MATLAB: How to estimate the time required by textscan and the size of the output

big fileMATLABperformancesize;speedtextscan

Hello,
I am running Matlab 2013b on Windows 7. I have 8 GB RAM memory and a I set the swap file to 20 GB.
I am trying to read a relatively large txt file that is tab separated. The size of the file on the hard disk is a little over 2 GB. There are 6 columns and approx. 64 million rows in the file.
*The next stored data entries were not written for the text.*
| Compound | Space group | Case | Functional | Remark | Formation energy [eV] |
|---|---|---|---|---|---|
| Cu2ScGaO4 | P-3m1, no. 164 | Va_{Ga}^{0}, pure-element reservoirs, 32-atom supercell | PET-OMat-S (machine-learned potential) | - | 6.33 |
| 2H delafossite CuGaO2 | - | Va_{Cu}^{0}, pure-element reservoirs, 32-atom supercell | GGA-PBEsol | - | 1.12 |
| AgAl3 | P4/mmm | neutral Al vacancy (next to 12 Al), under -1% of biaxial strain in the (001) plane, 32-atom cell, Ag-rich | RPBE | doubtful: it includes the strain energy of another functional's geometry | 0.82 |
| ordered Hf0.5Zr0.5O2 | P-4m2, no. 115 | Va_{O}^{0} (next to 2 Zr), pure-element reservoirs, 24-atom supercell | SevenNet-0 (machine-learned potential) | - | 6.19 |
| ordered GaP0.75As0.25 | Amm2, no. 38 | P_{i}^{0}, pure-element reservoirs, 32-atom supercell | MACE-MPA-0 (machine-learned potential) | - | 2.89 |
| C14 HfAl2 | P63/mmc | neutral Hf-on-Al antisite (site 1 of 2), 36-atom cell, Al-rich | r²SCAN | - | 3.49 |
| HfPtSe2Te2 | - | Va_{Te}^{0} (next to 1 Hf and 2 Pt) in a sheet, pure-element reservoirs, 36-atom supercell | GGA-PBE | doubtful: it includes the strain energy of another functional's geometry | 0.98 |
| GeSi15 | Amm2 | neutral Si vacancy (site 7 of 8), 32-atom cell, Ge-rich | r²SCAN | - | 3.77 |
Compound, Symmetry, System, Method, Remark, E_vac − E_F [eV], measured
tetragonal Sc₅Ag₄Zn(101), No. 123, film thickness 13.2 Å, r2SCAN+D3(BJ)-ATM, -, 3.48, -
MgHf₂Ni₂, -, "(100) surface slab, ≈7-Å-thick layer, indices in the ordered crystal's lattice basis", DFT-PBEsol, -, 4.01, -
trigonal Ti₂TaMo₃(112̄0), No. 156, film thickness 6.8 Å, DFT-PBEsol, -, 4.71, -
Ti₅O₂, -, "(001) surface slab, t ≈ 8 Å, outermost Ti atoms replaced with V", rev-vdW-DF2, -, 3.32, -
orthorhombic TiNb₂Mo₃(010), No. 38, film thickness 6.8 Å, DFT-PBEsol, -, 4.73, -
hexagonal MnFe(112̄0), No. 187, film thickness 8.5 Å, DFT-PBEsol, doubtful, 4.06, -
Mg₅Zr₄, -, "(101) surface slab, thickness ≈ 8 Å, indexed as {103} in the underlying tetragonal cell", DFT-r2SCAN, -, 3.65, -
orthorhombic WRh(100), No. 51, film thickness 11.0 Å, rev-vdW-DF2, -, 5.16, -
Au₅Ag, -, "(101̄0) surface slab, t_film ≈ 9 Å, surface ∥ parent {11-20}_hex, Ni replacing the outermost Au", DFT-HSE06, doubtful, 4.29, -
MoVS₄, -, "neutral Vac_{S} center (next to 2 Mo and 1 V) in a sheet, 36-atom supercell", DFT-PBEsol, -, 5.76, -
tetragonal TiWN(110), No. 109, film thickness 4.5 Å, rev-vdW-DF2, -, 3.93, -
orthorhombic GeSeTe, No. 25, "ultrathin sheet, number of layers: 5", PBEsol+D3, doubtful, 4.59, -
hexagonal Co₃Ni₃Cu(0001), No. 176, film thickness 10.0 Å, DFT (LDA), -, 5.12, -
hexagonal HfAgZn(112̄0), No. 187, film thickness 11.3 Å, DFT (LDA), -, 4.40, -
Zn₃In, -, "(001) surface slab, ~8 Å thick", DFT-PBEsol, -, 4.39, -
ThSi2-type YSi2, I41/amd, "(110) surface, 13.8 Å film", HISS, -, 3.97, YSi2 (phase not stated): work function = 3.26 eV
orthorhombic Ni₃P(001), No. 63, film thickness 13.1 Å, DFT (LDA), -, 4.45, -
monoclinic V₂Sn₃Se₁₀, No. 12, "ultrathin sheet, number of layers: 2", DFT-r2SCAN, -, 5.90, -
K2NiF4-type Sr₂RuO₄(001), -, film thickness 19.0 Å, DFT-r2SCAN, -, 2.54, -
tetragonal AgCu₂Al(110), No. 99, film thickness 4.3 Å, DFT (LDA), -, 4.88, -
trigonal YHf₂N₃(112̄0), No. 164, film thickness 4.9 Å, DFT-HSE06, -, 3.11, -
Pd4Au4Ag, I4/mmm, "(100) surface, 12.7 Å film", DFT-r2SCAN, -, 5.00, -
orthorhombic Hf₂TaNbGe₂(100), No. 71, film thickness 3.8 Å, DFT-r2SCAN, -, 3.92, -
hexagonal TiRuP(101̄0), No. 189, film thickness 16.1 Å, DFT-HSE06, -, 3.87, -
HfZrAg, I4mm, "(110) surface, 9.0 Å film", r2SCAN+SOC, -, 3.79, -
ScInAl, P-6m2, "(11-20) surface, 11.6 Å film", N12, -, 3.92, -
YIr2B2, Fddd, "(010) surface, 6.9 Å film", r2SCAN+SOC, -, 4.67, -
orthorhombic Sc₂ZnN(110), No. 63, film thickness 9.3 Å, GAM, -, 2.61, -
monoclinic Y₂CuAl₃(010), No. 8, film thickness 8.9 Å, DFT-PBEsol, -, 3.91, -
Zr3NbBi, -, "(001) film, about 11 Å thick (on the ordered crystal's own axes), with Sn for the outermost Bi", DFT-PBEsol, -, 4.40, -
PdAgF₄, -, "(100) surface slab, ~11 Å thick ({110} of the parent tetragonal lattice), outermost F replaced by Br", DFT-r2SCAN, -, 5.64, -
Zr2ZnAl, Amm2, "(010) surface, 6.7 Å film", DFT-r2SCAN, -, 3.37, -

{"formula": "the Ta-terminated rock-salt TaN(111) / fcc Rh(111) junction", "case": "listed from the bottom up, matched at 3:4 surface cells, strained by up to 0.1%, each crystal's close-packed rows turned from the last one's by 30°", "xc": "PBEsol", "remark": "the same calculation in r2SCAN missed its lab check; an idealized interface", "work of adhesion (between the lower TaN and the upper Rh) [J/m²]": 6.13}
{"formula": "niobium–iridium interface formed by joining the bcc Nb(110) and fcc Ir(111) surfaces", "case": "lower crystal first, 5:6 ratio of surface cells, max. strain 0.6%, 19° between close-packed directions of adjacent crystals", "xc": "r2SCAN", "remark": "this method missed its lab check; an idealized interface", "work of adhesion (between the lower Nb and the upper Ir) [J/m²]": 5.29}
{"formula": "the hcp Ru(0001) / Mo-terminated A15 Mo3Si(001) junction", "case": "listed from the bottom up, matched at 15:4 surface cells, strained by up to 1.1%, each crystal's close-packed rows turned from the last one's by 14°", "xc": "PBEsol", "remark": "the same calculation in r2SCAN missed its lab check; an idealized interface", "work of adhesion (between the lower Ru and the upper Mo3Si) [J/m²]": 5.37}
{"formula": "the Ta-terminated rock-salt TaN(111) / C11b MoSi2(110) junction", "case": "listed from the bottom up, matched at 7:3 surface cells, strained by up to 2.6%, each crystal's close-packed rows turned from the last one's by 19°", "xc": "RPBE", "remark": "the same calculation in r2SCAN missed its lab check; an idealized interface", "work of adhesion (between the lower TaN and the upper MoSi2) [J/m²]": 4.17}
{"formula": "fcc Ir(111) / 1 atomic plane of bcc Ta(110) / fcc Ir(111) junction", "case": "stack listed bottom to top, 6:5:6 surface unit cells, maximum strain 0.9%, twist between close-packed rows of successive crystals 19° then 19°, leads aligned", "xc": "r2SCAN", "remark": "this method missed its lab check; an idealized interface", "work of adhesion (between the Ta and the upper Ir) [J/m²]": 5.97}
{"formula": "coincidence interface of tetragonal MoSi2(110) with β-Si3N4(0001)", "case": "3:1 lattice match, 29.9° rotation, strains of 3.1% and 2.8% in Si3N4", "xc": "RPBE", "remark": "the same calculation in r2SCAN missed its lab check; an idealized interface; a lower structure may exist", "work of adhesion [J/m²]": 1.76, "work of separation (each face keeping its interfacial atoms) [J/m²]": 1.76}
{"formula": "rock-salt TiN(001) / C11b MoSi2(110) junction", "case": "lower crystal first, 12:6 ratio of surface cells, max. strain 2%, 3° between close-packed directions of adjacent crystals", "xc": "RPBE", "remark": "the same calculation in r2SCAN missed its lab check; an idealized interface", "work of adhesion (between the lower TiN and the upper MoSi2) [J/m²]": 0.77}
{"formula": "fcc Cu(111) / 1 atomic plane of bcc Mo(110) / fcc Cu(111) junction", "case": "stack listed bottom to top, 10:8:10 surface unit cells, maximum strain 1.1%, twist between close-packed rows of successive crystals 6° then 6°, leads aligned", "xc": "RPBE", "remark": "the same calculation in r2SCAN missed its lab check; an idealized interface", "work of adhesion (between the Mo and the upper Cu) [J/m²]": 3.08}
{"formula": "Ti-terminated C49 TiSi2(010) / 7 atomic planes of N-terminated rock-salt TiN(111) / Ti-terminated C49 TiSi2(010) junction", "case": "listed bottom to top, 3:5:3 surface-cell match, strain ≤ 2.2%, close-packed rows parallel", "xc": "PBEsol", "remark": "the same calculation in r2SCAN missed its lab check; an idealized interface; a lower structure may exist", "work of adhesion (between the TiN and the upper TiSi2) [J/m²]": 4.12}
{"formula": "Si-terminated fluorite CoSi2(111) / 4 atomic planes of bcc W(110) / Si-terminated fluorite CoSi2(111) junction", "case": "stack listed bottom to top, 8:15:8 surface unit cells, maximum strain 3.4%, twist between close-packed rows of successive crystals 5° then 5°, leads aligned", "xc": "RPBE", "remark": "the same calculation in r2SCAN missed its lab check; an idealized interface", "work of adhesion (between the W and the upper CoSi2) [J/m²]": 3.09}
{"formula": "fcc Ir(111) / 1 atomic plane of rock-salt TiN(001) / fcc Ir(111) junction", "case": "stack listed bottom to top, 16:11:16 surface unit cells, maximum strain 2.4%, twist between close-packed rows of successive crystals 4° then 4°, leads aligned", "xc": "r2SCAN", "remark": "this method missed its lab check; an idealized interface", "work of adhesion (between the TiN and the upper Ir) [J/m²]": 2.27}
{"formula": "interface of fcc Cu(111) with overlying CsCl-type OsAl(110)", "case": "lower crystal first, 12:5 ratio of surface cells, max. strain 1.7%, 5° between close-packed directions of adjacent crystals", "xc": "PBEsol", "remark": "the same calculation in r2SCAN missed its lab check; an idealized interface", "work of adhesion (between the lower Cu and the upper OsAl) [J/m²]": 3.64}
{"formula": "junction of (001)-oriented rock-salt TiN with (111)-oriented face-centered cubic aluminum", "case": "layers bottom-up, 10:12 surface cells, max. strain 3%, close-packed directions parallel", "xc": "RPBE", "remark": "the same calculation in r2SCAN missed its lab check; an idealized interface", "work of adhesion (between the lower TiN and the upper Al) [J/m²]": 0.59}
{"formula": "MnP-type NiSi(010) / CsCl-type RhAl(110) junction", "case": "lower crystal first, 4:9 ratio of surface cells, max. strain 2.1%, 9° between close-packed directions of adjacent crystals", "xc": "PBEsol", "remark": "the same calculation in r2SCAN missed its lab check; an idealized interface", "work of adhesion (between the lower NiSi and the upper RhAl) [J/m²]": 3.25}
{"formula": "hcp-Ru(0001)/rocksalt-TiN(001) (4 atomic layers)/hcp-Ru(0001) junction", "case": "written from the bottom layer up, lattice-matched with 16:11:16 surface cells, strains up to 2.1%, close-packed rows misoriented by 4° at the lower interface and 4° at the upper", "xc": "RPBE", "remark": "the same calculation in r2SCAN missed its lab check; an idealized interface", "work of adhesion (between the TiN and the upper Ru) [J/m²]": 1.39}
{"formula": "bcc Mo(001) / Al-terminated CsCl-type RuAl(001) junction", "case": "bottom-up, ≤ 2.8% lattice strain, aligned close-packed directions", "xc": "PBEsol", "remark": "the same calculation in r2SCAN missed its lab check; an idealized interface", "work of adhesion (between the lower Mo and the upper RuAl) [J/m²]": 4.42}
{"formula": "fcc Cu(111) / 4 atomic planes of W2N (fcc metal with ordered N in half of its octahedral holes)(001) / fcc Cu(111) junction", "case": "layers given from bottom to top, coincidence supercell of 10:3:10 surface cells, strain ≤ 1.4%, close-packed directions rotated by 14° then 14° from one crystal to the next, leads in twin orientation", "xc": "r2SCAN", "remark": "this method missed its lab check; an idealized interface", "work of adhesion (between the W2N and the upper Cu) [J/m²]": 2.72}
{"formula": "fcc Cu(111) / W-terminated W5Si3-type W5Si3(110) junction", "case": "layers bottom-up, 12:2 surface cells, max. strain 1.8%, close-packed directions parallel", "xc": "PBEsol", "remark": "the same calculation in r2SCAN missed its lab check; an idealized interface; a lower structure may exist", "work of adhesion (between the lower Cu and the upper W5Si3) [J/m²]": 3.81}
{"formula": "Al-terminated θ-CuAl2(110) / MnP-type NiSi(010) junction", "case": "lower crystal first, 4:3 ratio of surface cells, max. strain 2.5%, 13° between close-packed directions of adjacent crystals", "xc": "r2SCAN", "remark": "this method missed its lab check; an idealized interface", "work of adhesion (between the lower CuAl2 and the upper NiSi) [J/m²]": 2.31}
{"formula": "fcc Cu(111)–I4/mmm Pt2Si(112) contact", "case": "lower crystal first, 16:4 ratio of surface cells, max. strain 2.4%, 10° between close-packed directions of adjacent crystals", "xc": "r2SCAN", "remark": "this method missed its lab check; an idealized interface", "work of adhesion (between the lower Cu and the upper Pt2Si) [J/m²]": 2.50}
{"formula": "coincidence interface of Ir(111) with Si-terminated 3C-SiC(111)", "case": "4:3 lattice match, 30° rotation, strains of 1.9% and 1.9% in SiC", "xc": "r2SCAN", "remark": "this method missed its lab check; an idealized interface", "work of adhesion [J/m²]": 4.42}
{"formula": "CsCl-type RhAl(110) / C11b WSi2(110) junction", "case": "lower crystal first, 11:8 ratio of surface cells, max. strain 2.1%, 13° between close-packed directions of adjacent crystals", "xc": "r2SCAN", "remark": "this method missed its lab check; an idealized interface", "work of adhesion (between the lower RhAl and the upper WSi2) [J/m²]": 2.90}
{"formula": "Ta-terminated NaCl-type TaN(111)/fcc Ir(111) heterostructure", "case": "lower crystal first, 3:4 ratio of surface cells, max. strain 0.5%, 30° between close-packed directions of adjacent crystals", "xc": "RPBE", "remark": "the same calculation in r2SCAN missed its lab check; an idealized interface", "work of adhesion (between the lower TaN and the upper Ir) [J/m²]": 5.29}
{"formula": "coincidence interface of Ru(0001) with β-Si3N4(0001)", "case": "25:3 lattice match, 30° rotation, strains of 2.6% and 2.6% in Si3N4", "xc": "PBEsol", "remark": "the same calculation in r2SCAN missed its lab check; an idealized interface", "work of adhesion [J/m²]": 2.83}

crystal & symmetry & system & method & remark & result \\
\hline
amorphous form of InGaZnO4 & - & Zn atom (bonded to 4 O; 3.88 Å from the defect) (the lower in coupling of 2 such) at an O vacancy holding one H (charge -1; as H on metal; the missing O was bonded to 1 In and 3 Ga; nearest metals Ga at 2.0 Å, Ga at 2.2 Å, Ga at 2.5 Å, In at 2.5 Å and In at 2.9 Å) & LAK on r2SCAN geometries & such values missed their lab check; a learned potential made the glass; metals trap two of the electrons, and in HSE06 such forms are almost never as stable as charge +1 & ⁶⁷Zn NQCC (C_Q) -10.9 MHz \\
cyclo[C(CHCH)CCHCHCH]* → cyclo[C(CHC)CCHCHCH]* + H* on Rh(211) & - & - & r2SCAN+rVV10//rev-vdW-DF2 & not checked against measurements; the slab's lower magnetic state isn't used & ΔrE for separately adsorbed species -0.16 eV \\
dissociation of adsorbed SiH4 into adsorbed SiH3 and H on (CH3)3CN-precovered Mo(110) (1.7 (CH3)3CN per nm²) & - & A = 1.75 nm² & harmonic transition-state theory on optB88-vdW//rev-vdW-DF2 & the same calculation in rev-vdW-DF2 missed its lab check on clean surfaces' barriers; no saddle was found on the path & decadic logarithm of the reactive sticking coefficient at 300 °C in the absence of blocking by the layer 0.0 \\
Ge–Si bond oxidation by aqueous HO2⁻ in the Ge(OSiH3)3-SiH3 cluster model of native-oxide-covered SiGe & - & 3 additional explicit water molecules, 1 M etchant, stepwise oxidation & r2SCAN-D4/SMD//B3LYP-D4 & this method missed its lab check & free energy of the pre-reaction complex with respect to the isolated reactants at 25 °C 19.6 kJ/mol; ΔG(INT1, adduct) at 25 °C relative to separated reactants -16.3 kJ/mol; Gibbs energy of the second transition state relative to the separated reactants (Si-O forms and Ge-O breaks, 25 °C) 11.0 kJ/mol; Gibbs energy of the second intermediate relative to the separated reactants (with the bond whole, 25 °C) -4.6 kJ/mol; Gibbs energy of the third intermediate relative to the separated reactants (with the bond broken and nothing in its place, 25 °C) -66.1 kJ/mol; Gibbs energy of the fourth transition state relative to the separated reactants (Ge-O forms and O-O breaks, 25 °C) -55.1 kJ/mol \\
L12 ScPt3 & Pm-3m & r2SCAN-relaxed structure & HSE & - & specific Sharvin conductance, (001) plane 0.687 ×10¹⁵ S/m²; specific Sharvin conductance, (110) plane 0.705 ×10¹⁵ S/m²; specific Sharvin conductance, (111) plane 0.739 ×10¹⁵ S/m² \\
β-Si3N4(0001) with 6.0 NH2 and 6.0 NH per nm² & - & etch step (*N)2(*NH)SiF + H2O(g) → (*N)2SiF(OH)···*NH2 (H2O adding across the Si-N back bond (to *NH); biaxially strained by +2%), 1.56 nm² cell & HSE06-D3(BJ)//r2SCAN+rVV10 with a ωB97M-V cluster correction & r2SCAN+rVV10 missed its lab check on barriers & activation barrier relative to the adsorbed reactants 1.71 eV; E(TS) − E(separated reactants) 1.30 eV; reverse activation energy 0.71 eV \\
a regular Si-O bond near the interface of amorphous La2O3 on amorphous SiO2 & - & 2.7 Å into the amorphous SiO2 from interface 1, total charge 0, reaction: Si-O + a free H atom → Si• + H-O & r2SCAN+rVV10 & one path at one site in one model; an end point may not be fully relaxed; may include a change elsewhere in the stack; the path dips below its start; not checked against measurements & energy of the initial state relative to the neutral site alone and a free H atom 0.00 eV \\
MoOCl4 on Si(100)-(2×1) with each dimer atom capped by a single H & - & non-dissociative adsorption, θ = 0.85 nm⁻² & r2SCAN+rVV10 & partly dissociated, with a bond stretched by over 18%; at best metastable, as a reacted form is lower in r2SCAN+rVV10; a bond of the surface opens & energy cost of deforming the surface to its adsorbed geometry 2.42 eV; E_def(adsorbate) 2.24 eV; adsorbate-surface interaction energy E_int at the adsorbed geometry -5.94 eV; adsorption energy contribution from nonlocal vdW correlation -0.35 eV; ΔZPE of adsorption 0.01 eV; highest adsorbate harmonic frequency 793 cm^-1 \\
amorphous In-Ga oxide (In:Ga = 1:1) & - & O atom (bonded to 2 In and 2 Ga; 3.01 Å from the defect) at an O vacancy holding one H (charge +1; as H on metal; the missing O was bonded to 4 In; nearest metals In at 2.2 Å, In at 2.3 Å, In at 2.4 Å, In at 2.5 Å and In at 3.7 Å) & LAK on r2SCAN geometries & such values missed their lab check; a learned potential made the glass & NQCC C_Q for ¹⁷O 2.28 MHz \\
Ga/F co-doped SrTiO3 perovskite (1 Ga replacing Ti and 1 F replacing O per 4 f.u.) & - & most stable configuration found, fully relaxed, Pm symmetry, pseudocubic a ≤ b ≤ c, clamped single-domain values at 0 K & GGA-PBEsol & the same calculation in r2SCAN+rVV10 missed its lab check; the cell is polar, so this may be a frozen ferroelectric's response; omits the quantum motion that keeps real SrTiO3 non-polar & Tr(ε_static)/3 76.2; static dielectric tensor component εaa 84.3; static εr along b 78.8; static permittivity εc 65.3 \\
bcc Mo(110) / Pmmn Cu3Al(100) junction & - & bottom-to-top order, 10:3 surface-cell match, maximum strain 1.1%, 5° twist between close-packed rows of successive crystals & r²SCAN & this method missed its lab check; an idealized interface & work of adhesion between lower Mo and upper Cu3Al 3.68 J/m^2 \\
clean Ir(111) & - & F atom (bonded to Ir of the surface; one of 2 alike) of reacted NF3 (split into FN (on Ir) and 2 × F (on Ir)), adsorbed at an areal density of 0.98/nm² & r2SCAN+rVV10 & other products may be lower & r(F_ads–Ir_surf) 1.95 Å; perpendicular height above the outermost heavy atom of the adsorbate-free substrate 2.0 Å \\
reaction Co(tmeda)Cl2* → Co(tmeda)Cl* + Cl* on Co/Si-terminated CoSi(100) & - & tmeda: tetramethylethylenediamine & harmonic transition-state theory on r2SCAN+rVV10//rev-vdW-DF2 & the same calculation in rev-vdW-DF2 missed its lab check on barriers; the energy of spin polarization is rev-vdW-DF2's; the slab's lower magnetic state isn't used & log10(kf/s⁻¹) at 200 °C 10.7; log10(kf/s⁻¹) at 300 °C 11.2; log10(kf/s⁻¹) at 400 °C 11.4 \\
gaseous SnH2(PH3) & - & name: dihydrido(phosphine)tin & ωB97X-D3(BJ) & - & stockholder (Hirshfeld) charge on Sn 0.03 e; Hirshfeld charge of each terminal hydrogen attached directly to the central tin -0.14 e; Hirshfeld partial charge on the phosphine ligand 0.25 e \\
H interstitial in amorphous In-Ga-Zn-O (In:Ga:Zn = 1:1:2) & - & S2 (162-atom structural model) & HSE06 (relaxed in HSE06) + transition-state theory with r2SCAN prefactors & a learned potential made the glass; the activation energy is too high, to judge by measurements & Ea(D) of the defect (q = +1, 100–400 °C) 1.02 eV; lg(D0 / cm² s⁻¹), charge state +1, Arrhenius fit over 100–400 °C -2.8 \\
dissociation of CH3* into CH2* and H* on the Si-terminated TiSi(210) surface (lattice parameters b < c < a) & - & - & optB88-vdW//rev-vdW-DF2 & not checked against measurements & ΔrE for separately adsorbed species 0.01 eV \\
gaseous IrH2(MeCp) & - & - & ωB97X-D3(BJ) & - & molecular dipole moment 3.43 D \\
clean W(110) & - & tetrakis(dimethylamido)molybdenum adsorbed on a full inhibitor layer of (dimethylamino)trimethylsilane (bound by SiMe3(NMe2) → SiC5H14N* + ½ H2; 2.0 per nm²), supercell area of 1.48 nm² & optB88-vdW//r2SCAN+rVV10 & not checked against measurements & ΔE_ads for the molecularly adsorbed state (negative = stable) -0.81 eV \\
ZrCuSi & Pnma & r2SCAN-relaxed structure, b < a < c & GGA-PBEsol & - & specific Sharvin conductance, (111) plane 0.368 ×10¹⁵ S/m² \\
an O vacancy near the interface of HfO2/SiO2 on Si(001) & - & 0.1 Å into the amorphous SiO2 from interface 1, the upper (001) face of Si against SiO2, at a site bonded to 2 Si & TASK & one site in one model; one charge is only metastable; the same calculation in HSE06 missed its lab check & thermodynamic transition level ε(0/-1) relative to the Si valence band maximum 3.34 eV; thermodynamic transition level ε(0/-2) relative to the Si valence band maximum 2.38 eV; thermodynamic transition level ε(-1/-2) relative to the Si valence band maximum 1.41 eV \\
amorphous In-Zn oxide (In:Zn = 1:3) & - & Zn atom (bonded to 4 O at 1.92 to 2.07 Å), defect-free, quenched sample 2 & r2SCAN with semicore states & such values missed their lab check; a learned potential made the glass & ⁶⁷Zn NQCC (C_Q) -19.4 MHz \\
3C-SiC & F-43m & La on Si's site, charge -1 & HSE & from a small supercell, whose images affect the defect strongly & lanthanum–carbon distance for the 4 closest carbon neighbors 2.27 Å; La–C bond-stretching force constant (4 nearest C neighbours) 11.5 eV/Å² \\
vacancy-compensated Sr-doped Pca2₁ ZrO2, Sr on 3.12% of cation sites and vacancies on 1.56% of O sites & - & biaxially strained (+1%) (111) film, one Zr31SrO63 special quasi-random supercell, monodomain state, direction 1 the long axis and direction 3 the polar axis, with P measured from fluorite & r2SCAN+rVV10 & - & electronic (clamped-ion) part of the piezoelectric coefficient e33 0.61 C/m2; e33, ionic part -2.07 C/m2; clamped-ion C33 404 GPa \\
product complex (PC) for the ligand exchange GeH4(g) + AlCl3(g) → GeH3Cl(g) + AlHCl2(g) & - & singlet spin state & PW6B95-D3(BJ)//ωB97X-D3(BJ) & not checked against measurements & 298 K enthalpy referenced to the isolated reactants 21.5 kJ/mol \\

Simulation summary

Crystal; Space group; Case; Theory; Volume [Å³ per atom]
Ir₄P₄Te₃S; R3; under biaxial strain of -1.5% in the (0001) plane; r2SCAN+D3(BJ); 17.3
La₂NiCu; Amm2; -; HSE06 hybrid DFT; 24.6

The entries are mixed (strings and numbers with some missing values).
At this point I am using:
textscan(fid,repmat('%s',1,6),'delimiter','\t');
It is running for about 4 hours now using about 6.5 GB RAM.
1. I would like to know how can I estimate the time it takes to read the file and the size of the output.
2. After it is done I would like to extract the numerical values from the resulting cell matrix and save that to a .mat file. Any idea how long that would take?
3. Is there any better way of doing this? If I could extract from the file a matrix with the numerical values only (setting everything else to NaN) it would be great.
Thanks!

Best Answer

I made an experiment with R2013a, 64bit, Win7, 8GB RAM, 9GB page file size and a mechanical HD
  • created a file with "6 columns and approx. 64 million rows"
  • read a piece of the file with textscan after restart of Matlab
  • Monitored the memory usage with the Windows Task Manager
Elapsed time is 192.597879 seconds.
>> cac{1}(1:3)
ans =
'Col1'
'Col1'
'Col1'
>> cac{2}(1:3)
ans =
1
1
1
>> cac{6}(1:3)
ans =
3
3
3
>> whos cac
Name Size Bytes Class Attributes
cac 1x6 1920000672 cell
where code is
fid = fopen('c:\tmp\test.txt');
M = cumsum(ones( 3, 64e6 ), 1 );
fprintf( 'Col1\t%4.1f\tCol2\t%4.1f\tCol3\t%4.1f\n', M )
fclose( fid );
tic
fid = fopen('c:\tmp\test.txt');
cac = textscan( fid, '%s%f%s%f%s%f', 5e6, 'Delimiter', '\t' );
fclose( fid );
toc
  1. start of Matlab
  2. running of experiment
Results
  • Reading and parsing 5 million rows took three minutes and peaked at 4.8GB RAM usage
  • 5 million rows produced a 2GB variable, cac, in Matlab.
  • An experiment to read the entire file showed that speed decreased drastically when there was no more free physical RAM. (I killed the process.) 8GB RAM would allow effective reading of nearly ten million rows.